- This event has passed.
Graduate Defense: Ahmad Hojatimalekshah
February 28 @ 9:00 am - 11:00 am MST
Title: Remote Sensing to Advance Understanding of Snow-Vegetation Relationships and Quantify Snow Depth and Snow Water Equivalent
Program: Doctor of Philosophy in Computing
Advisor: Dr. Nancy Glenn, Geosciences
Committee Members: Dr. Cathie Olschanowsky, Computer Science; Dr. Christopher Heimstra, Geosciences; Dr. Hans-Peter, Geosciences; and Dr. James McNamara, Geosciences
Snowpack is an important source of freshwater in mountainous regions. Understanding the role of different controls on snow properties (depth, distribution, and snow water equivalent (SWE)) and processes (accumulation and ablation) is important to predict available freshwater.

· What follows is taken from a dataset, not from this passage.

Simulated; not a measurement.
{"formula": "CuC2N3", "space_group": "Cmcm", "property": "Seebeck coefficient against doping and temperature", "of": {"carriers": "holes"}, "method": {"name": "Boltzmann equation at a constant relaxation time, on r²SCAN's bands with spin–orbit coupling and without rVV10", "program": "The DFT code and BoltzTraP2 26.3.1"}, "notes": ["BoltzTraP2 interpolated the bands from 513 k-points that symmetry leaves distinct, and misses further points near the edges by about 2 meV.", "Each mass is that of one parabolic band with as many holes and the same conductivity or Seebeck coefficient.", "The values without an axis are for grains of all orientations side by side.", "While one sign of carrier conducts, the coefficient depends on how the relaxation time changes with energy, and not on its length. The second set of values has scattering in proportion to the density of states, which in doped crystals missed measurements by more, nearly always falling short, and sometimes had the wrong sign.", "Doping only moves the Fermi level in the static crystal's bands, which is crude at 10²¹ per cm³. Phonon drag and polarons are left out, and whether the crystal can be so doped or so heated isn't calculated.", "The remaining notes are on the crystal's structure and ground state.", "The gap in r²SCAN+rVV10 is typically 20 to 30% too narrow, by our tests."], "caution": "Some of these results are doubtful; see the notes after them.", "structure": {"cell": {"a": 3.37, "b": 5.791, "c": 15.611}, "sites": [["Cu", "4a", 0, 0, 0], ["C", "8f", 0, 0.1842, 0.1767], ["N", "4c", 0, 0.2846, 0.25], ["N", "8f", 0, 0.1197, 0.1059]], "relaxed_in": "r²SCAN+rVV10", "starting_structure": "a calculated one from the Materials Cloud three-dimensional crystals database, as copied in the data set Massive Atomic Diversity"}, "values": {"net_doping_per_cm3": [1e+18, 1e+19, 1e+20, 1e+21], "seebeck_coefficient_microvolt_per_K": {"300 K": [728, 530, 335, 166], "600 K": [829, 630, 433, 240], "900 K": [866, 667, 469, 272]}, "seebeck_coefficient_with_scattering_by_density_of_states_microvolt_per_K": {"300 K": [621, 424, 232, 78], "600 K": [762, 564, 368, 190], "900 K": [833, 634, 437, 248]}, "seebeck_coefficient_by_axis_microvolt_per_K": {"a": {"300 K": [764, 566, 373, 208], "600 K": [863, 665, 467, 271], "900 K": [886, 687, 489, 289]}, "b": {"300 K": [884, 686, 486, 271], "600 K": [892, 693, 494, 290], "900 K": [899, 700, 502, 300]}, "c": {"300 K": [712, 514, 319, 146], "600 K": [809, 610, 413, 221], "900 K": [851, 653, 455, 259]}}, "conductivity_over_relaxation_time_1e18_per_ohm_m_s": {"300 K": [0.019, 0.19, 1.8, 15], "600 K": [0.013, 0.13, 1.3, 12], "900 K": [0.011, 0.11, 1.1, 10]}, "conductivity_over_relaxation_time_by_axis_1e18_per_ohm_m_s": {"a": {"300 K": [0.0076, 0.076, 0.76, 7.2], "600 K": [0.0072, 0.072, 0.72, 7.2], "900 K": [0.0069, 0.069, 0.69, 6.8]}, "b": {"300 K": [0.0029, 0.029, 0.3, 4.0], "600 K": [0.0046, 0.046, 0.46, 4.9], "900 K": [0.0048, 0.048, 0.48, 4.8]}, "c": {"300 K": [0.045, 0.45, 4.4, 35], "600 K": [0.027, 0.27, 2.6, 24], "900 K": [0.021, 0.21, 2.0, 19]}}, "fermi_level_below_the_valence_band_top_eV": {"300 K": [-0.15, -0.09, -0.02, 0.05], "600 K": [-0.37, -0.25, -0.13, 0.0], "900 K": [-0.61, -0.43, -0.25, -0.07]}, "conductivity_mass_in_electron_masses": {"300 K": [1.5, 1.5, 1.5, 1.8], "600 K": [2.2, 2.2, 2.2, 2.3], "900 K": [2.6, 2.6, 2.6, 2.7]}, "seebeck_mass_in_electron_masses": {"300 K": [6.1, 6.1, 6.3, 7.1], "600 K": [6.7, 6.7, 6.7, 6.7], "900 K": [6.0, 6.0, 5.9, 5.8]}, "highest_power_factor_over_relaxation_time_1e10_W_per_m_K2_s": {"300 K": 43, "600 K": 69, "900 K": 76}, "doping_at_that_power_factor_per_cm3": {"300 K": 1e+21, "600 K": 1e+21, "900 K": 1e+21}, "seebeck_coefficient_at_that_power_factor_microvolt_per_K": {"300 K": 166, "600 K": 240, "900 K": 272}, "gap_of_these_bands_eV": 2.3}, "ground_state": {"method": "r²SCAN+rVV10", "program": "dft", "energy_above_hull_meV_per_atom": 346, "magnetic_order": "none"}, "notes_on_the_results": {"notes": ["The bands have a gap of 2.30 eV, against a gap of 2.32 eV without spin–orbit coupling.", "Within 0.3 eV of their top, the valence bands have maxima at the zone-boundary point k = (0, 1, 0) (one valley), at the zone-boundary point k = (0, 1, 0) (one valley, 0.07 eV lower) and at the zone-boundary point k = (0, 1, 0) (one valley, 0.17 eV lower). Here k is in the reciprocal axes of the conventional cell. Valleys with a barrier of under 15 meV between them count as one.", "The highest power factor is sought among the dopings of 10¹⁷ to 10²¹ per cm³ that give the coefficient the carriers' own sign, and leave the Fermi level within 0.5 eV of the gap. At 300, 600 and 900 K it is still rising at one of those limits."], "on_the_method": {"known_error": "In our only tests with gaps over 1 eV in r²SCAN, on three oxides and TiCoSb, whose gaps reach 2.2 eV, it fell short of all 14 measured coefficients, typically by a third."}}, "run_times": {"this_property": ["r²SCAN single point, 2 runs (12 atoms): 7 s (288 k-points) and 9 s (60 k-points) on 4 vCPUs.", "r²SCAN single point with band energies, 2 runs (12 atoms, 60 k-points): 5 s (bands at 12 k-points) and 13 s (bands at 106 k-points) on 4 vCPUs (Intel Xeon 6975P-C).", "r²SCAN+SOC single point with band energies, 3 runs (12 atoms, 60 k-points): from 16 s (bands at 68 k-points) to 29 s (bands at 253 k-points) on 16 vCPUs (AMD EPYC), summing to 72 s.", "BoltzTraP2, band interpolation and Boltzmann transport (12 atoms, 10 bands, 513 irreducible k-points): 5 s on 4 vCPUs (AMD EPYC).", "BoltzTraP2, band interpolation and search for valleys (12 atoms, 10 bands, 513 irreducible k-points): 3 s on 4 vCPUs (AMD EPYC).", "Together these used 22 vCPU-minutes."]}}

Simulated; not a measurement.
{"formula": "Na3CrF6", "space_group": "P2_1/c", "property": "relaxed structure and formation energy", "method": {"name": "r²SCAN+U (U = 1 eV on Cr)", "program": "dft", "known_error": "On oxides and halides with a U in our tests, it missed measured formation enthalpies by 0.03 eV per atom and volumes by 1% on average. Its competing phases and elements may have used any of our builds. Put on one zero, their energies agreed within 0.13 meV per atom in nine of ten, but about one magnetic run in fifty ended in another state."}, "notes": ["A learned potential took the relaxation's first steps, and DFT finished it. No distortion of lower symmetry was looked for, except any that an order of spins or orbitals brings, so the crystal may be unstable against one.", "The hull is built from a list of measured and predicted phases of these elements, in the same method. Most of those were relaxed by a learned potential and then loosely by DFT, which in a few left the potential's cell as it was.", "The energies of the metals with a U, and of O₂, F₂ and Cl₂, each have a shift that is fitted to measured formation enthalpies.", "In our tests on fluorides of Cr and Co, the method favoured the metal's higher valence by about 0.2 eV per metal atom, which bears on the energy above the hull.", "A label such as Na1 counts that element's sites, in the structure's order.", "The formation energy is relative to bcc Na, Cr's fitted energy and F₂'s fitted energy.", "In our tests on five chlorides and bromides, the gap in r²SCAN with a U was up to 1.5 eV too narrow. We have tested no fluoride, whose gap may be several eV too narrow.", "r²SCAN+U can choose the wrong magnetic order, or give one to a crystal that really has none."], "caution": "Some of these results are doubtful; see the notes after them.", "structure": {"cell": {"a": 5.43, "b": 5.697, "c": 9.495, "beta": 124.27}, "sites": [["Na", "2a", 0, 0, 0], ["Na", "4e", 0.2246, 0.0621, 0.7445], ["Cr", "2d", 0.5, 0, 0.5], ["F", "4e", 0.16, 0.1783, 0.4466], ["F", "4e", 0.2591, 0.7216, 0.4272], ["F", "4e", 0.3934, 0.0562, 0.2731]], "relaxed_in": "r²SCAN+U (U = 1 eV on Cr)", "before_relaxation": {"source": "a measured one from the Crystallography Open Database", "space_group": "P2_1/c", "cell": {"a": 5.491, "b": 5.702, "c": 9.601, "beta": 124.5}, "sites": [["Na", "2a", 0, 0, 0], ["Na", "4e", 0.231, 0.0554, 0.7458], ["Cr", "2d", 0.5, 0, 0.5], ["F", "4e", 0.1655, 0.1761, 0.4497], ["F", "4e", 0.2652, 0.7225, 0.4314], ["F", "4e", 0.3874, 0.0536, 0.275]]}}, "values": {"formation_energy_eV_per_atom": -3.083, "energy_above_hull_meV_per_atom": 0, "band_gap_eV": 4.23, "gap_is_direct": true, "least_direct_gap_eV": 4.23, "density_g_per_cm3": 3.21, "volume_Å3_per_atom": 12.14, "magnetic_order": "ferromagnetic", "kind_of_order_is_decided_in_this_method": false, "net_moment_μB_per_formula_unit": 3.0, "dimensions_of_bonding": 3, "is_polar": false, "nearest_neighbours_Å": {"Cr–F": 1.91, "Na–F": 2.21}, "neighbours": {"Na1": "6 F (2 at 2.21 and 4 at 2.27 Å) [NaF₆ octahedron, angles 85 to 95°]", "Na2": "8 F at 2.27 to 2.93 Å [1 more F at 3.33 Å]", "Cr": "6 F (2 at 1.91 and 4 at 1.92 Å) [CrF₆ octahedron]", "F1": "1 Cr at 1.91 Å and 4 Na (2 at 2.21 to 2.29 and 2 at 2.60 to 2.73 Å)", "F2": "1 Cr at 1.92 Å and 4 Na (3 at 2.27 to 2.50 and 1 at 2.93 Å)", "F3": "1 Cr at 1.92 Å and 3 Na (2 at 2.27 and 1 at 2.32 Å)"}, "shortest_distances_of_other_pairs_Å": {"Na–Na": 3.15, "Na–Cr": 3.2}, "lowest_mixture_of_other_formulas": [{"formula": "Na2CrF5", "space_group": "C2/c", "share_of_atoms": 0.8, "formation_energy_eV_per_atom": -3.064, "structure_is_from": "Alexandria"}, {"formula": "NaF", "space_group": "Fm-3m", "share_of_atoms": 0.2, "formation_energy_eV_per_atom": -2.962, "structure_is_from": "the Materials Project"}], "energy_above_that_mixture_meV_per_atom": -40}, "measured": ["Measured at an unlisted temperature: a = 5.491 Å, b = 5.702 Å, c = 9.601 Å and β = 124.50° (Brunton, Materials Research Bulletin 4, 621, 1969; COD 1534335). The relaxed volume is 2.0% smaller. In the measured cell, the relaxed fractional coordinates put every atom within 0.05 Å of its measured place.", "Measured: volume 12.39 Å³/atom (diffraction)."], "notes_on_the_results": {"notes": ["The lowest orders that were compared lie within 1 meV per magnetic atom of each other, so in this method the crystal would order only below about 10 K, if at all, unless other pairs of spins couple more strongly.", "Through its 6 F, Na1 shares faces with 2 Na, edges with 4 Na, and corners with 2 Na (Na–F–Na 112°) and 6 Cr. Through its 8 F, Na2 shares faces with 1 Na and 1 Cr, edges with 6 Na and 2 Cr, and corners with 7 Na and 1 Cr. Through its 6 F, Cr shares faces with 2 Na, edges with 4 Na, and corners with 8 Na.", "Another structure of this formula, one from the Materials Project in space group Fm-3m, lies 91 meV per atom above the crystal.", "The relaxed crystal is itself among the listed phases, one from the Materials Project, and the Materials Project or the COD lists a sample in its space group.", "The magnetic order is undecided, since the lowest states are too close to rank with confidence.", "The gap depends on the order: in r²SCAN+U and on the same k-points, another state, with opposed spins and no net moment, has a gap that is 0.07 eV wider.", "Occupations of the d shells' natural orbitals, out of 1 for each spin, with U = 1 eV on Cr: Cr, majority 0.98 × 3, 0.24 × 2 and minority 0.20 × 2, 0.09 × 3.", "The band gap is direct, at Γ. Both edges of the gap belong to the majority spin."]}, "run_times": {"relaxation_and_ground_state": ["r²SCAN+U single point, 6 runs (20 atoms): from 14 s (36 k-points, light settings) to 17 s (48 k-points, spin-polarised, light settings) on 4 vCPUs (AMD EPYC), summing to 93 s.", "r²SCAN+U single point, 11 runs (spin-polarised): from 8 s (20 atoms, 36 k-points, light settings) to 50 s (40 atoms, 100 k-points) on 16 vCPUs (AMD EPYC), summing to 3.4 min.", "r²SCAN+U relaxation (20 atoms, 36 k-points, spin-polarised, 6 steps): 15 s on 16 vCPUs (AMD EPYC).", "r²SCAN+U single point with band energies, 2 runs (20 atoms, 200 k-points, spin-polarised): 19 s (bands at 10 k-points) and 33 s (bands at 99 k-points) on 16 vCPUs (AMD EPYC).", "Together these used 78 vCPU-minutes."]}}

Snow processes vary with respect to the predominant local controls in different landscapes. In many mountainous landscapes, controls on snow properties and processes are highly correlated with vegetation properties. In this dissertation, to elucidate the relationships between snow and vegetation, I use terrestrial laser scanning to explore how forest canopy structure affects snow depth distribution. In addition, I examine different vegetation metrics to find what measure of vegetation best describes snow under the canopy. By leveraging airborne lidar and deep learning, I investigate vegetation and topographical descriptors and their scale of influence on snow depth and pattern. Finally, I use radar remote sensing and machine learning techniques to estimate snow density and snow water equivalent in a mountainous western watershed.